Notes
The best way to "RICE" the cauliflower is in a food processor. With a little practice it is easy. The challenge is to get uniform, larger rice sized, particles. I work with about a cup and a half sized batches of cauliflower florets and pulse the processor. After a 3 or 4 pulses you should be good. If you have stubborn piece or two that won't break down, pull it out and add it to the next batch.
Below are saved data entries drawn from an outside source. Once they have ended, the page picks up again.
Neural-network predictions for known or invented materials (not simulated directly)

With ML-DFT-HSE06, we obtain for Nb<sub>Hf</sub> in Hf<sub>3</sub>SnO<sub>8</sub> (space group P2) (remark: further charges may be stable) a transition level ε(1+/0) measured from the VBM of 4.00 eV. With ML-DFT-HSE06, we obtain for interstitial Sn in ZnSnP2 (space group I-42d) (remark: further charges may be stable) a transition level ε(1+/0) measured from the VBM of 1.10 eV. Calculations on S<sub>Er</sub> in Er<sub>3</sub>CuSiS<sub>7</sub> (space group P6<sub>3</sub>) with ML-DFT-HSE06 (remark: further charges may be stable; 4f levels left out) yield a transition level ε(1+/0) measured from the VBM of 0.58 eV. With ML-r2SCAN with HSE06 band edges, we obtain for C on O's site in P2O5 (space group Fdd2) (remark: further charges may be stable) a transition level ε(1+/0) measured from the VBM of 3.06 eV. Calculations on Vac<sub>Cs</sub> in ordered Cs<sub>3.5</sub>K<sub>0.5</sub>Bi<sub>3</sub>Pd<sub>2</sub> (space group P-1) with ML-DFT-HSE06 (remark: further charges may be stable) yield a transition level ε(1+/0) measured from the VBM of 0.16 eV. Calculations on P on Si's site in Sr2TiSi2O8 (space group P4bm) with ML-r2SCAN with HSE06 band edges (remark: further charges may be stable) yield a transition level ε(1+/0) measured from the VBM of 4.46 eV. With ML-DFT-HSE06, we obtain for Fe<sub>Ba</sub> in ordered BaSe<sub>0.8</sub>S<sub>0.2</sub> (space group Immm) (remark: further charges may be stable) a transition level ε(1+/0) measured from the VBM of 0.70 eV. With ML-DD-RSH-CAM, we obtain for Zr<sub>Y</sub> in Y<sub>3</sub>Al<sub>5</sub>O<sub>12</sub> (space group Ia-3d) (remark: further charges may be stable) a transition level ε(1+/0) measured from the VBM of 6.11 eV.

Estimates, from a fitted model

Columns: ML-estimated forbidden gap [eV]; ML-estimated temperature of fusion [K]; ML-estimated Young's modulus E [GPa]; ML-estimated bulk modulus [GPa]
ZnRu0.75Bi1.25O6: 1.0 1205 145 154
Dy3Al0.5Si0.07Ge0.93S7: 2.5 1519 86 72
Li2Cu3O(SeO4)3 [No. 15]: 2.9 973 73 50
Tl0.06K2.94Al3Ge7Se20: 2.4 929 34.3 24.2
La2OsO5: 0.47 2065 150 141
GeS0.58O0.42: 1.9 865 49.0 31.5
Cu6YS5Cl: 1.7 1254 74 73
Na2SrGeTe4: 1.4 1060 25.3 22.3
K2Cr3CuSe6: 0.9 1250 67 51
CuSbSeBr2: 1.5 664 33.8 28.3
Sr5CN5: 1.8 1317 57 58
CdBr1.9I0.1: 4.4 819 25.7 21.0
K3ZnBr5 [No. 140]: 5.5 773 18.6 13.6
CuIn0.87Zn0.13Se2: 1.1 1185 60 57
As2Se2.97S0.03: 1.9 638 33.1 18.2
Ba0.5Eu0.5O: 1.7 2082 112 86
SrGeN2: 3.4 1807 129 115
Mo3C2Se6O22: 3.2 715 48.6 30.6
BiSeCl: 1.5 804 32.3 30.0
LiNiPS4: 1.8 1065 53 33.6
Sr2Co2Se2O3: 1.1 1531 96 69
Sr2Co2SF7: 3.4 1238 76 68
K1.88Cs0.12S [No. 225]: 2.3 1167 25.5 21.4
Ba0.2Ca0.8O3: 3.8 1102 81 69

## zirconia with a crystalline HfW metal gate, with 4.5 interfacial O atoms per nm²
ML-r2SCAN meta-GGA results
remark: a learned potential made the glass; this method failed a lab check
effective work function: 3.68 eV

## ScCuO2 [R-3m]
ML-r2SCAN meta-GGA results
static k value: 12.5

## CeTiN2Te [P2_1/m]
ML-HSE06 hybrid DFT results
predicted bandgap: 0.96 eV

## (110) K3Ge2Au3Se2S5 surface [Cmc2_1], from the bulk band edges
ML-r2SCAN+rVV10 results
valence band maximum below the vacuum level: 4.77 eV

## silica with a crystalline Ta3TiN4 metal gate
ML-r2SCAN meta-GGA results
remark: a learned potential made the glass
work of separation W_sep without relaxation: 0.43 J/m2

## interface between rhodium(111) and Mo-terminated molybdenum monocarbide (0001)
ML-r2SCAN+rVV10 results
remark: this method failed a lab check
work of interfacial separation per unit area: 5.68 J/m2

## amorphous 74SnO2-20ZrO2-6GeO2 (mol%)
ML-r2SCAN meta-GGA results
remark: a learned potential made the glass
total dielectric constant (electronic + ionic): 15.5

## interface between indium(101) and Ti-terminated Ti2AlC(0001)
ML-r2SCAN+rVV10 results
remark: this method failed a lab check
work of interfacial separation per unit area: 3.15 J/m2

Task: estimate the ML-revTPSS result for V₄Co₂Ir₃ (space group C2/m, #12).
Answer: formation enthalpy -0.37 eV atom⁻¹

Task: estimate the ML-r2SCAN result for MoMn₄Rh (space group F4̄3m, #216).
Answer: formation enthalpy 0.07 eV atom⁻¹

Crystal & Symmetry & System & Method & Remark & Valence band maximum below the vacuum level [eV] \\
\hline
Bi3Mo2O9 & Pnma & (010) surface, from the bulk band edges & ML-hybrid DFT (HSE06) & - & 4.53 \\
ZrSnSiO$_{6}$(001) slab & Pmna & from the bulk band edges & ML-hybrid DFT (HSE06) & - & 8.64 \\
CsKCuAuF12 & R-3m & (10-10) surface, from the bulk band edges & ML-hybrid DFT (HSE06) & - & 10.37 \\
Sr$_{3}$Bi$_{2}$TeO$_{9}$(10$\bar{1}$0) slab & P$\bar{3}$c1 & from the bulk band edges & ML-DFT (r2SCAN) & - & 4.51 \\
Ba$_{2}$TiO$_{4}$·8H$_{2}$O(111) slab & P$\bar{1}$ & from the bulk band edges & ML-hybrid DFT (HSE06) & - & 6.75 \\
zircon-type YbVO$_{4}$(101) slab & - & from the bulk band edges & ML-hybrid DFT (HSE06) & - & 7.68 \\
NbO(PO4) & I-4m2 & (116) surface, from the bulk band edges & ML-DFT (r2SCAN) & - & 9.12 \\
manganese dysprosium selenide (MnDy$_{2}$Se$_{4}$) & Fd$\bar{3}$m & (111)-oriented surface, from the bulk band edges & ML-DFT (r2SCAN) & 4f levels left out & 5.06 \\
Estimates, from a fitted model

For each compound: ML-estimated elastic stiffness constant C11 [GPa]; ML-estimated bulk modulus [GPa]; ML-estimated elastic modulus [GPa]; ML-estimated enthalpy of formation from the elements [eV/atom]
S$_{0.95}$Se$_{0.05}$O$_3$, 22.1, 12.8, 21, -1.17
In2CoNi, 178, 122, 140, -0.13
HfMn$_4$Al$_8$ intermetallic, 250, 118, 200, -0.32
F$_6$MgRb$_4$, 63, 33.2, 42, -3.20
yttrium antimonide (Y$_3$Sb$_7$) (No. 229), 103, 58, 78, -0.77
zirconium platinum oxide (ZrPtO$_4$), 404, 235, 230, -2.18
Yb$_{0.08}$Nd$_{0.92}$PdCd intermetallic, 107, 75, 71, -0.68
LuSCl, 88, 31.6, 50, -2.43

Al2As4Ba2Ca (space group C2/m), Al-site Co by ML-r²SCAN+rVV10 with HSE06 band edges (remark: further charges may be stable) → (0/-) defect level above the top of the valence band 0.19 eV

Output of a DFT surrogate for materials that may not exist (not calculations):

When the (221) facet of GaNb6V (space group Pm-3) is calculated with ML-r²SCAN, the work function is 3.79 eV.
We ran ML-r²SCAN on Ag2AlAuF6 (space group C2/m) (300 K) and found that its isotopically pure lattice thermal conductivity is 1.72 W/(m K).
We ran ML-r2SCAN+rVV10 on BrNa (space group P213) and found that its shear modulus is 10.5 GPa.
When non-crystalline Al0.64P0.31Sc0.05O0.813N0.665 is calculated with ML-r2SCAN+rVV10 (remark: a learned potential made the glass), the density is 3.10 g/cm³.
We ran ML-r²SCAN on AuRhSn4 (space group P4/mmm) and found that its plasma frequency is 5.50 eV.
When Mg2HgTe3 (space group Fdd2) is calculated with ML-r²SCAN, the shear modulus is 13.8 GPa.
We ran ML-RPBE on the (111) surface of Cr7Cu9 (space group I4/mmm) and found that its adsorption energy of H by RPBE is -0.52 eV.
We ran ML-r²SCAN on SbTaTc (space group F-43m) and found that its bulk modulus is 188 GPa.
When the (11-21) facet of BNO12Pb6 (space group P-6) is calculated with ML-r²SCAN, the surface energy is 0.34 J/m2.
When the (100) facet of AsN3Zn2 (space group Cmc21) (from the bulk band edges) is calculated with ML-r²SCAN, the ionization energy is 5.73 eV.
We ran ML-r²SCAN on the (120) surface of LiGa2VN4 (space group Pmn21) and found that its surface energy is 1.42 J/m2.
We ran ML-r2SCAN+rVV10 with HSE06 band edges on a tantalum diboride (10-12) contact on potassium telluride (111) (remark: this method failed a lab check) and found that its electron barrier is 0.24 eV.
# Output of a DFT surrogate

When orthorhombic HfInSc4 in #65 is calculated with ML-r2SCAN, the universal anisotropy is 1.40. We ran ML-r2SCAN on Zr2IrSn in P21/m and found that its spectral reflectance R(λ) at 550 nm is 47.8 %. When CsY4GaN8 in Imm2 is calculated with ML-r2SCAN, the electron polaron mass is 1.48 m_0. We ran ML-r2SCAN on a (011) slab of orthorhombic CaO3Pt in #63 and found that its average surface stress (fxx + fyy)/2 (positive in tension) is 1.54 N/m.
A fitted model's guesses for real and hypothetical materials:

We ran ML-G0W0 with spin-orbit coupling on Y2Si2S7 [P-1] and found that its predicted band gap is 3.82 eV.

When Ba1 Sb2 Se4 [Cmcm, orthorhombic] is calculated with ML-r2SCAN and r2SCAN+rVV10, the low-frequency dielectric constant is 127.

When strontium protactinium phosphide (Sr2PaP3) [Fddd, orthorhombic] is calculated with ML-r2SCAN+rVV10, the conduction-band effective mass is 0.70 m₀.

We ran ML-DFT-HSE06 on amorphous germanium-silicon-antimony-sulfur (20 at.% Ge, 10 at.% Si, 6 at.% Sb and 64 at.% S) (remark: a learned potential made the glass) and found that its predicted bandgap energy with band tails omitted is 2.97 eV.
Output of a DFT surrogate

[ML-r²SCAN] BaTiIrO6 [P312, No. 149]: formation energy = -2.20 eV per atom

monolayer PdS2 on MoSi2(110) / ML-r2SCAN+rVV10 / ideal work of separation (unrelaxed) 1.56 J/m²
ZrNCl monolayer in contact with ZrSiSe / ML-r2SCAN+rVV10 / ideal work of separation (unrelaxed) 0.23 J/m²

# A fitted model's guesses for known or invented materials (not simulated directly)

Al(001) in contact with monazite-type LaPO4(010) | ML-r2SCAN+rVV10 with HSE06 band edges | n-type Schottky barrier height 2.9 eV
CsBaNbS4 (space group P2_1/m) | ML-HSE06 with spin-orbit coupling where it matters, averaged at 300 K, over all directions | average hole effective mass (HSE06) 1.5 m_0
PtAl2 on top of H-terminated diamond(111) | ML-r²SCAN | energy per unit interface area 0.5 J/m^2
amorphous SiO2/HfO2 with an oxide layer of 75% Pr and 25% Mg | ML-r²SCAN (remark: a learned potential made the glass; this method failed a lab check; the HfO2 is largely crystalline) | ΔV_th -0.57 V
Zn4YO(BO3)3 (space group Cm), O self-interstitial (O_i) | ML-r2SCAN with HSE06 band edges (remark: further charges may be stable) | (+/0) charge transition level above the VBM 0.8 eV
YTaSe4 (space group C2/c) | ML-r2SCAN+rVV10 | effective mass of a hole (m*_h) 0.7 m_0
amorphous Ge9Se65S26 | ML-r2SCAN+rVV10 (remark: a learned potential made the glass) | density 3.6 g cm⁻³
RuPt5Mg6(001) surface (space group P2_1/m) | ML-RPBE | energy of hydrogen adsorption with the revised Perdew–Burke–Ernzerhof (RPBE) functional -0.6 eV
glassy Sn0.53Ge0.23B0.24 | ML-r2SCAN with HSE06's shift (remark: a learned potential made the glass; this method failed a lab check) | predicted Tauc gap energy E_T 0.6 eV
BaFe2OSe2 (space group Pmmn) | ML-HSE06 | clamped-ion dielectric permittivity ε(∞) 6.3
double-layer FePS3 | ML-r2SCAN+rVV10 (remark: this method failed a lab check) | interlayer separation energy 0.27 J/m^2
CrIr2O7 (space group Cmc21), (110) surface | ML-r²SCAN | surface energy σ 1.1 J/m^2
Cr2ZrTaO8 (space group Cmmm) | ML-r2SCAN+U | free-carrier plasma frequency 1.3 eV
CsMgBeAl7V2O18 (space group R3m) | ML-HSE06 | predicted E_gap 4.7 eV
single-layer MoTe2–amorphous Y0.9Ga0.1O1.5 interface | ML-r2SCAN with hybrid band edges (remark: a learned potential made the glass; this method failed a lab check) | electron tunneling barrier 2.7 eV
NbB on InAs(001) | ML-r²SCAN | energy per unit interface area 1.5 J/m^2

| compound | functional | grain-boundary segregation free energy ΔG_seg [eV] |
|---|---|---|
| niobium in tungsten at 650 K | ML-r2SCAN meta-GGA | -0.32 |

crystal & space group & functional & conduction band spin splitting parameter αc [eV Å] \\
\hline
Cs2Y2SnS6 & C2/m & ML-r2SCAN with spin–orbit coupling & 0.000 \\
Li2SrMg(AsO4)2 & C2/c & ML-r2SCAN with spin–orbit coupling & 0.000 \\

# Predictions of a model fitted to DFT for possibly hypothetical materials (not simulated directly)

| Crystal | Space group | Functional | Refractive index n |
|---|---|---|---|
| monoclinic In2MgTiO6 | No. 4 | ML-DFT (r2SCAN) | 2.1 |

{"compound": "monoclinic Be6Au3Sb (001)", "space_group": "P2_1/m, No. 11", "method": "ML-RPBE", "Cl adsorption energy (RPBE) [eV]": -1.14}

ML estimates for materials that may not exist (not calculations)

Calculations on P_O in calcium orthoborate in R-3c (growth conditions most conducive to defect formation) with ML-r2SCAN with HSE06 band edges (remark: further charges may be stable) yield an E_form at the VBM (q = -1) of 6.75 eV.
Calculations on Te on Sb's site in K2AgSb in Cmcm (in the growth that favours it most) with ML-r2SCAN+rVV10 with HSE06 band edges (remark: further charges may be stable) yield an E_form at the VBM (q = -1) of 3.58 eV.
Calculations on Co_Mg in Li2MgSi in P-43m (growth conditions most conducive to defect formation) with ML-r2SCAN with HSE06 band edges (remark: further charges may be stable) yield an E_form at the VBM (q = -1) of 1.43 eV.
Calculations on interstitial H in BaZn2Ge2O7 in Cmcm (in the growth that favours it most) with ML-r2SCAN with HSE06 band edges (remark: further charges may be stable) yield an E_form at the VBM (q = -1) of 5.56 eV.
With ML-r2SCAN+rVV10 with HSE06 band edges, we obtain for As_Se in Cu2HgSiTe2Se2 in C2 (growth conditions most conducive to defect formation) (remark: further charges may be stable) an E_form at the VBM (q = -1) of 0.98 eV.
Calculations on Se_Cl in Pb2BrCl3 in R-3m (growth conditions most conducive to defect formation) with ML-r2SCAN+rVV10 with HSE06 band edges (remark: further charges may be stable) yield an E_form at the VBM (q = -1) of 2.57 eV.
With ML-r2SCAN with HSE06 band edges, we obtain for F_S in thallium indium disulfide in I4/mcm (growth conditions most conducive to defect formation) (remark: further charges may be stable) an E_form at the VBM (q = -1) of 2.36 eV.
With ML-r2SCAN+rVV10 with HSE06 band edges, we obtain for V_S in Zn4SSe3 in R3m (growth conditions most conducive to defect formation) (remark: further charges may be stable) an E_form at the VBM (q = -1) of 4.24 eV.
# Values estimated by a neural network for possibly hypothetical materials

We ran ML-r2SCAN on LiScPtGe (F-43m) and found that its electron band mass is 1.31 mₑ.
When CdGa3SiN5 (C222_1) (carriers: electrons) is calculated with ML-HSE06 with spin-orbit coupling where it matters, over all directions, the electron band mass is 0.255 mₑ.
When Cu2InBS4 (I-42m) is calculated with ML-r2SCAN, the electron band mass is 0.230 mₑ.
When LuScN2 (R-3m) is calculated with ML-HSE06 with spin-orbit coupling where it matters, over all directions, the electron band mass is 0.221 mₑ.
We ran ML-r²SCAN+rVV10 on CuTiO2(TeO3) (P2_1/c) and found that its electron band mass is 9.1 mₑ.
When LuInSeTe2 (Fmm2) is calculated with ML-r²SCAN+rVV10, the electron band mass is 0.35 mₑ.
When NH4LuCl4 (C2/c) is calculated with ML-r²SCAN+rVV10, the electron band mass is 2.31 mₑ.
When CdNbVO6 (P-31c) is calculated with ML-r2SCAN, the electron band mass is 2.46 mₑ.
We ran ML-r2SCAN on TlUF4 (P4/mmm) and found that its electron band mass is 0.82 mₑ.
We ran ML-r2SCAN on Sr6MgHf(BO3)6 (R-3) and found that its electron band mass is 1.88 mₑ.
When KCu2PSe4 (P2_13) is calculated with ML-r²SCAN+rVV10, the electron band mass is 1.27 mₑ.
When CuBe2P2N5 (Cmc21) is calculated with ML-r²SCAN+rVV10, the electron band mass is 0.71 mₑ.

Repeat the process until you get your 4 cups of faux rice.
Ingredients
- 4 cups of riced cauliflower (see note)
- 4 cloves garlic
- 4 tablespoons soy sauce
- 4 tablespoons vegetable oil
- 2 large eggs scrambled
- 1 cup carrots (diced)
- 1 cup peas
- 4 scallions sliced in 1/8 inch slices
- 1 tablespoon ginger minced
- 1 tablespoon toasted sesame oil
Instructions
- In a large skillet cook the eggs in one tablespoon of oil. Set aside.
- Sauté carrots in a tablespoon of oil for 4 minutes or until they start to soften. Add peas, garlic and ginger and sauté for a few minutes. Set aside.
- Add the remaining oil and sauté cauliflower for 5 minutes until it starts to soften
- Add back the eggs, carrots, peas, garlic and ginger and then stir together with the soy sauce.
- Sprinkle sesame, oil, sesame seeds and green onion.